**Instructions to follow:**
Which lines of the records below contain the string "geometry"? Report each of them.

**Data for this task:**
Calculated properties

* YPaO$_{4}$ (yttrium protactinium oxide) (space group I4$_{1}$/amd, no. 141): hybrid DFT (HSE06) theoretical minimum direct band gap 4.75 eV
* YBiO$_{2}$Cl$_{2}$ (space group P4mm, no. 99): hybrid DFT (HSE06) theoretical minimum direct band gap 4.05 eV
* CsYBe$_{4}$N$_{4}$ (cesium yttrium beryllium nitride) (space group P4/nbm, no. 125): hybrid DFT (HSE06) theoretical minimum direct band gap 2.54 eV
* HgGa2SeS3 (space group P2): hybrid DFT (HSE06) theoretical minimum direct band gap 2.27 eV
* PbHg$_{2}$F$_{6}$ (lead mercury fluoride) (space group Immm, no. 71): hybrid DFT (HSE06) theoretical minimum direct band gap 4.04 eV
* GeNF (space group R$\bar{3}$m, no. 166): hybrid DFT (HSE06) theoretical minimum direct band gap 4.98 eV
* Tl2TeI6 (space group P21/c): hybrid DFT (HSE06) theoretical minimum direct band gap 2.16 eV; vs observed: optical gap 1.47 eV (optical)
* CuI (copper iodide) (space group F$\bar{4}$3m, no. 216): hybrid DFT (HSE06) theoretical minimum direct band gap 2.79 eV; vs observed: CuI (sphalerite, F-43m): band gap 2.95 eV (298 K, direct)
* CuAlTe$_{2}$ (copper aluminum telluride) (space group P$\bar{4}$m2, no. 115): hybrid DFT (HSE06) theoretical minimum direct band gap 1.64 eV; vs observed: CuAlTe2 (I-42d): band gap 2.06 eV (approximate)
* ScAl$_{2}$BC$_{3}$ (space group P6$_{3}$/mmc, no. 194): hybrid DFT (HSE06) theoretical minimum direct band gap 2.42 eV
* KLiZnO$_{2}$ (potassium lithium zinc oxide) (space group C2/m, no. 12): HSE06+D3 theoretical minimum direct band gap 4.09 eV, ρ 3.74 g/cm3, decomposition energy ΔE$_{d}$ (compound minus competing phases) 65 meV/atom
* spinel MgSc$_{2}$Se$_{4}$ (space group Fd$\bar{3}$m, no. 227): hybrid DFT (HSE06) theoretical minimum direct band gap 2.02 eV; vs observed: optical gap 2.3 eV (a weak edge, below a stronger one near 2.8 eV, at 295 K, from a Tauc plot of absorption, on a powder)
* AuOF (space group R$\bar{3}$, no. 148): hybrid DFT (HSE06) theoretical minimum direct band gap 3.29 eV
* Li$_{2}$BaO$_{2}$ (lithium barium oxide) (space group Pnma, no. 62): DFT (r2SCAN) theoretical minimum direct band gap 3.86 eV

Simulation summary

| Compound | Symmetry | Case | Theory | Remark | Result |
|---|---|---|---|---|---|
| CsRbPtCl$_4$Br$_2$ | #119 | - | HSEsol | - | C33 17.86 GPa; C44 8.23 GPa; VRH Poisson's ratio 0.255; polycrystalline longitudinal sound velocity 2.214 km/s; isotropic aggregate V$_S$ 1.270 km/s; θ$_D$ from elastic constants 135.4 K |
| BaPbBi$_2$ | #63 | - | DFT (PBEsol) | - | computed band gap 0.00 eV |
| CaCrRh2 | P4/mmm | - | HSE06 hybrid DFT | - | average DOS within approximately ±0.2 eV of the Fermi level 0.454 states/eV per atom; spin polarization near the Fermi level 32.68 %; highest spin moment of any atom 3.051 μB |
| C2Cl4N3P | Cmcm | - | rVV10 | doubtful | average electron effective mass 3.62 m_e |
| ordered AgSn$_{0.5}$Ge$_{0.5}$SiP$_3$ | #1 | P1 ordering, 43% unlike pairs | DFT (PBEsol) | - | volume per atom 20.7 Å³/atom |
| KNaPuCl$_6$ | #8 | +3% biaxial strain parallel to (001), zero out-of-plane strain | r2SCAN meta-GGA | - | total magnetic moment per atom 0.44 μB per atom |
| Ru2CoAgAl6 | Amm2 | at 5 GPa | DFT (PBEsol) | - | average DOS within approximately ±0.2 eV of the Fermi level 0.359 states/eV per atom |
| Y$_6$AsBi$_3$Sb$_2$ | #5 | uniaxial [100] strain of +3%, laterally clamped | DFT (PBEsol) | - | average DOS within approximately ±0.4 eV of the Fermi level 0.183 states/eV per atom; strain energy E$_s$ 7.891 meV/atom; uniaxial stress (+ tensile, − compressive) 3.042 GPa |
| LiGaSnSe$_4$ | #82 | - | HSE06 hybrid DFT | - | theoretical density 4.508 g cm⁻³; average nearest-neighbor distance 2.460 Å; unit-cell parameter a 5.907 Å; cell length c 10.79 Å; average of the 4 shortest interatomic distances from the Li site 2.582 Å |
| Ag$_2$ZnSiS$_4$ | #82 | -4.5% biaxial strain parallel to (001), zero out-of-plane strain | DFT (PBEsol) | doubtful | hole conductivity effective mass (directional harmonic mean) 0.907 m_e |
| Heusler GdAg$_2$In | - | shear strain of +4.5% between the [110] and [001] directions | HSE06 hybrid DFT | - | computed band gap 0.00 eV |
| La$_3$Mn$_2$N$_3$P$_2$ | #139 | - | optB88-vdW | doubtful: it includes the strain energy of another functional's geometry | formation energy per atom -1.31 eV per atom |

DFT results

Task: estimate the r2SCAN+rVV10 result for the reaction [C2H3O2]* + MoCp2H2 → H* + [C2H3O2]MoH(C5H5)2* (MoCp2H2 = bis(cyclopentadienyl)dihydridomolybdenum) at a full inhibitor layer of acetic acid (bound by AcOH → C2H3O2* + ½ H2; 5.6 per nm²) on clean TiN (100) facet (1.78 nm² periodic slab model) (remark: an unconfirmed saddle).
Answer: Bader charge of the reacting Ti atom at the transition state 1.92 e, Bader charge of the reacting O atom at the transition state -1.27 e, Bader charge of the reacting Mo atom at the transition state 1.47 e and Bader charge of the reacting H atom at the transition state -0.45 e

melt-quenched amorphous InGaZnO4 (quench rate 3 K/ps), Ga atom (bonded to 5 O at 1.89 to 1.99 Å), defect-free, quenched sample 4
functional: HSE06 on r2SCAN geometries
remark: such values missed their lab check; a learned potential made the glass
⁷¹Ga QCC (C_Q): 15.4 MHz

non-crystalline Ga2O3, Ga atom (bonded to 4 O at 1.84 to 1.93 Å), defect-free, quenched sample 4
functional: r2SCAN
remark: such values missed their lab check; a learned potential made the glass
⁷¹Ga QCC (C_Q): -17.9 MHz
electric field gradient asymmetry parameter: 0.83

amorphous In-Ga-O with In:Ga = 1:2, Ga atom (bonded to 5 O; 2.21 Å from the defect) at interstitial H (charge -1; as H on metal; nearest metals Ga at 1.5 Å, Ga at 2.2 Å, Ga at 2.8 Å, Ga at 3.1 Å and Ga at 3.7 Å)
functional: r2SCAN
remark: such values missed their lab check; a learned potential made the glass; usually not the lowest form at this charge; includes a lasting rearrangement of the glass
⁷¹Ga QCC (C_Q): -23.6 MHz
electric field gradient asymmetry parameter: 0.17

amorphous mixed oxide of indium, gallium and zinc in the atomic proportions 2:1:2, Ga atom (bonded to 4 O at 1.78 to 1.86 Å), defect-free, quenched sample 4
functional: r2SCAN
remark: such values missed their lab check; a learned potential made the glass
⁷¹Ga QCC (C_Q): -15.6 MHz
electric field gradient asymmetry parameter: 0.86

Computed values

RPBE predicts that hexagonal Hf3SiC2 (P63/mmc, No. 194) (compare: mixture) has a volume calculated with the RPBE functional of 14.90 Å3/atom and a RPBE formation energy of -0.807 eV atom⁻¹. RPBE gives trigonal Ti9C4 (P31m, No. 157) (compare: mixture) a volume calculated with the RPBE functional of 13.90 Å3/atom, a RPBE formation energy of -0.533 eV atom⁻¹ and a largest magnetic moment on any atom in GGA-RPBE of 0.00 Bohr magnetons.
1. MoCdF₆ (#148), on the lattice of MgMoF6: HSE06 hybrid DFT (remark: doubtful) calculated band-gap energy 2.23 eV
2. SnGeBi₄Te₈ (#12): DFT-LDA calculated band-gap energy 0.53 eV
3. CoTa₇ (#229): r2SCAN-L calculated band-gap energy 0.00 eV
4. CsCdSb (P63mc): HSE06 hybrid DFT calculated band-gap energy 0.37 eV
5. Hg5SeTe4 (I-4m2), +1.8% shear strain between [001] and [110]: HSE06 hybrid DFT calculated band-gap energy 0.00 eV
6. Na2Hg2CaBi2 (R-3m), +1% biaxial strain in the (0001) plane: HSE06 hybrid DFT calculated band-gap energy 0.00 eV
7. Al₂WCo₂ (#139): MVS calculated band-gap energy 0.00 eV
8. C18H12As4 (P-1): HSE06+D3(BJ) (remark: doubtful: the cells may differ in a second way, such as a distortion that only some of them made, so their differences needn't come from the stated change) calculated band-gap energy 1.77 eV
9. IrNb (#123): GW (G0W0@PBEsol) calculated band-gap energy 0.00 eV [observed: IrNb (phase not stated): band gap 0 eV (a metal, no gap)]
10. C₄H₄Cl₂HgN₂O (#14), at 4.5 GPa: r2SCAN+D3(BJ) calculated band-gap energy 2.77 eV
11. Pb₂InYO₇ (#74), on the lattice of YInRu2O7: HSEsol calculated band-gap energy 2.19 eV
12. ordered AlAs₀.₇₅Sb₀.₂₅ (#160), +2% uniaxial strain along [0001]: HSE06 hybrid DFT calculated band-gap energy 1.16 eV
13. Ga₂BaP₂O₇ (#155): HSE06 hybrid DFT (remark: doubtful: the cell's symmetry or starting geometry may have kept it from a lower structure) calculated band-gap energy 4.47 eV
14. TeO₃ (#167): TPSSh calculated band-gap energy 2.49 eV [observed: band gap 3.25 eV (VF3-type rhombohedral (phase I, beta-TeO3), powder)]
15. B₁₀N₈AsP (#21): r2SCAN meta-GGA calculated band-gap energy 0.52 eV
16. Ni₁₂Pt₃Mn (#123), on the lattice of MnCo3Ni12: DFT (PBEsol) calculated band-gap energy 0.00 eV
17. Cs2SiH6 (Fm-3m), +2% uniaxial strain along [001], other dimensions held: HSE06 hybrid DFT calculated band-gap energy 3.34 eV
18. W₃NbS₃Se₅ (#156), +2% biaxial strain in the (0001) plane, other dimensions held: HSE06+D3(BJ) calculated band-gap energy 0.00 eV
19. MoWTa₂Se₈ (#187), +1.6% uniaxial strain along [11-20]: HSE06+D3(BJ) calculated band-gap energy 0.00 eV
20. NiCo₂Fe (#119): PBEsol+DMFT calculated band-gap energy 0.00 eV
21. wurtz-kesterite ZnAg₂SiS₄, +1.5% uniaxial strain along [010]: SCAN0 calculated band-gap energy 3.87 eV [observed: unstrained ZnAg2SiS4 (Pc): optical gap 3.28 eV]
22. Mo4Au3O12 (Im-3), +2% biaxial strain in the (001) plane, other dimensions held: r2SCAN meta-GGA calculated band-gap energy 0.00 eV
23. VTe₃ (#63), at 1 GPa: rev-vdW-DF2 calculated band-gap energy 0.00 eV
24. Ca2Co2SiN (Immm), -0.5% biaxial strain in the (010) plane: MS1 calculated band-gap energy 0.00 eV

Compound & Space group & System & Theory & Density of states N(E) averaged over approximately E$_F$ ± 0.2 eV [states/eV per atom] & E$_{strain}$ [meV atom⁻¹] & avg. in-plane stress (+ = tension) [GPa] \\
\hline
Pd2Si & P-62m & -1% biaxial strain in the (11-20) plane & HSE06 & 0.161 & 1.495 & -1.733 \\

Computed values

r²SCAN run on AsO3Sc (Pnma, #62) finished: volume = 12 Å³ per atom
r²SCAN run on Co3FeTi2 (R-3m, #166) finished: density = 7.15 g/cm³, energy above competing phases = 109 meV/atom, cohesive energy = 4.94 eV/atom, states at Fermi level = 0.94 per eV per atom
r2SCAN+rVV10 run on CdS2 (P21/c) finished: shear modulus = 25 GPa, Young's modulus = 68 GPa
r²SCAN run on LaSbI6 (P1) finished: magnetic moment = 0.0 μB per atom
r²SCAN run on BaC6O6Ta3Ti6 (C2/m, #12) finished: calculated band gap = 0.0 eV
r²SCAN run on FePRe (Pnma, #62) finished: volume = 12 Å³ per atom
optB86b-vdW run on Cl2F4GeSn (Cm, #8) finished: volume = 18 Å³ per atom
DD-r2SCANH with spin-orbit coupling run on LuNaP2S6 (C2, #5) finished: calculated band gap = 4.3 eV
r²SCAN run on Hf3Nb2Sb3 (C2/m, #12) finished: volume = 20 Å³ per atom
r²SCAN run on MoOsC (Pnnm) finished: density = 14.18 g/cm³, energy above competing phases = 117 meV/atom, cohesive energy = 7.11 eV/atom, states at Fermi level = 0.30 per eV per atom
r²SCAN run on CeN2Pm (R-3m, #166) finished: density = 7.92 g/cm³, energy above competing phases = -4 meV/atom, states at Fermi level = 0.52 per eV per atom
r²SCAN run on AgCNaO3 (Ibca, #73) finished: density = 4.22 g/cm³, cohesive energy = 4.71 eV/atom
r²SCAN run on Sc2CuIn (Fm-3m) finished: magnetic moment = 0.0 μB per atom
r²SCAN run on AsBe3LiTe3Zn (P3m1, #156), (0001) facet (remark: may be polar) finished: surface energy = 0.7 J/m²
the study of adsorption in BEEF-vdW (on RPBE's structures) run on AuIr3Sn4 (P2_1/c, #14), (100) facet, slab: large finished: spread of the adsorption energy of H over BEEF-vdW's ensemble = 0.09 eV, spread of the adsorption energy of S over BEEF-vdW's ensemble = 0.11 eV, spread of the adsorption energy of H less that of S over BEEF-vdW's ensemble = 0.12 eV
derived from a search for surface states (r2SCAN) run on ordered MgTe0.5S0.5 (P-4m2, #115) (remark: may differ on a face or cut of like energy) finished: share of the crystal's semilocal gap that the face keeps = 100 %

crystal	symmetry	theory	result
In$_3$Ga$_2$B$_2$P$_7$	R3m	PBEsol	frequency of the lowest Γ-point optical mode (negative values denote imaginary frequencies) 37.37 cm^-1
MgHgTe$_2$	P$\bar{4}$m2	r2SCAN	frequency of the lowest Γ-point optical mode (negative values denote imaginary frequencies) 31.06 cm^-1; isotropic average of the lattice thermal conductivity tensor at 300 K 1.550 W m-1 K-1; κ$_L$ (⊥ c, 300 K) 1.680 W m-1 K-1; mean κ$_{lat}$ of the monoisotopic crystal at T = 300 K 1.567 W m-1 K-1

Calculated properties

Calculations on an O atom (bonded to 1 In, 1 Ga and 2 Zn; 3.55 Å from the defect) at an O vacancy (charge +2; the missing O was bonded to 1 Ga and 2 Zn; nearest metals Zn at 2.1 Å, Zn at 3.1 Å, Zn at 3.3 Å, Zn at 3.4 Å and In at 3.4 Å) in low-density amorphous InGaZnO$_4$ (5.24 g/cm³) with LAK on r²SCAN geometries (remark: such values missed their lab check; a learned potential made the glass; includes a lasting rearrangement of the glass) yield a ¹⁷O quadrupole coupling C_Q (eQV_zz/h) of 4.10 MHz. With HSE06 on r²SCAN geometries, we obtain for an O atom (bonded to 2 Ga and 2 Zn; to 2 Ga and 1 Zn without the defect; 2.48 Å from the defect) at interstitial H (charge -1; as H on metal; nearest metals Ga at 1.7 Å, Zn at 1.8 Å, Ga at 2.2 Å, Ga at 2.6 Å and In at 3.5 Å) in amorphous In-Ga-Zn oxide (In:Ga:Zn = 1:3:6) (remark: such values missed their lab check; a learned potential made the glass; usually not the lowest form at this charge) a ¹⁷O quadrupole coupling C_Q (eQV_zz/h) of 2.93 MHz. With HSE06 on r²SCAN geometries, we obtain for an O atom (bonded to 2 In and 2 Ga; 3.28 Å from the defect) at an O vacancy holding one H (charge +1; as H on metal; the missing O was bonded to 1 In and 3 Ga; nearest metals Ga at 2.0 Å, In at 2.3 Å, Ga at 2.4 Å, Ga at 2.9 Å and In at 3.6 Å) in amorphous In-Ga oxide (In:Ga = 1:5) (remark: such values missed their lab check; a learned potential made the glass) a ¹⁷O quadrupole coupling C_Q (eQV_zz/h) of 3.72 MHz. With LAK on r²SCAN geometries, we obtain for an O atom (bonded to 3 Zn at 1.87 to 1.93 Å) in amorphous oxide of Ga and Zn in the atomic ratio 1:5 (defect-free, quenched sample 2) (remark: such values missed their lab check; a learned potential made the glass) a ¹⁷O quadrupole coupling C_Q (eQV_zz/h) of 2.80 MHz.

**Result:**
| La$_3$Mn$_2$N$_3$P$_2$ | #139 | - | optB88-vdW | doubtful: it includes the strain energy of another functional's geometry | formation energy per atom -1.31 eV per atom |
13. Ga₂BaP₂O₇ (#155): HSE06 hybrid DFT (remark: doubtful: the cell's symmetry or starting geometry may have kept it from a lower structure) calculated band-gap energy 4.47 eV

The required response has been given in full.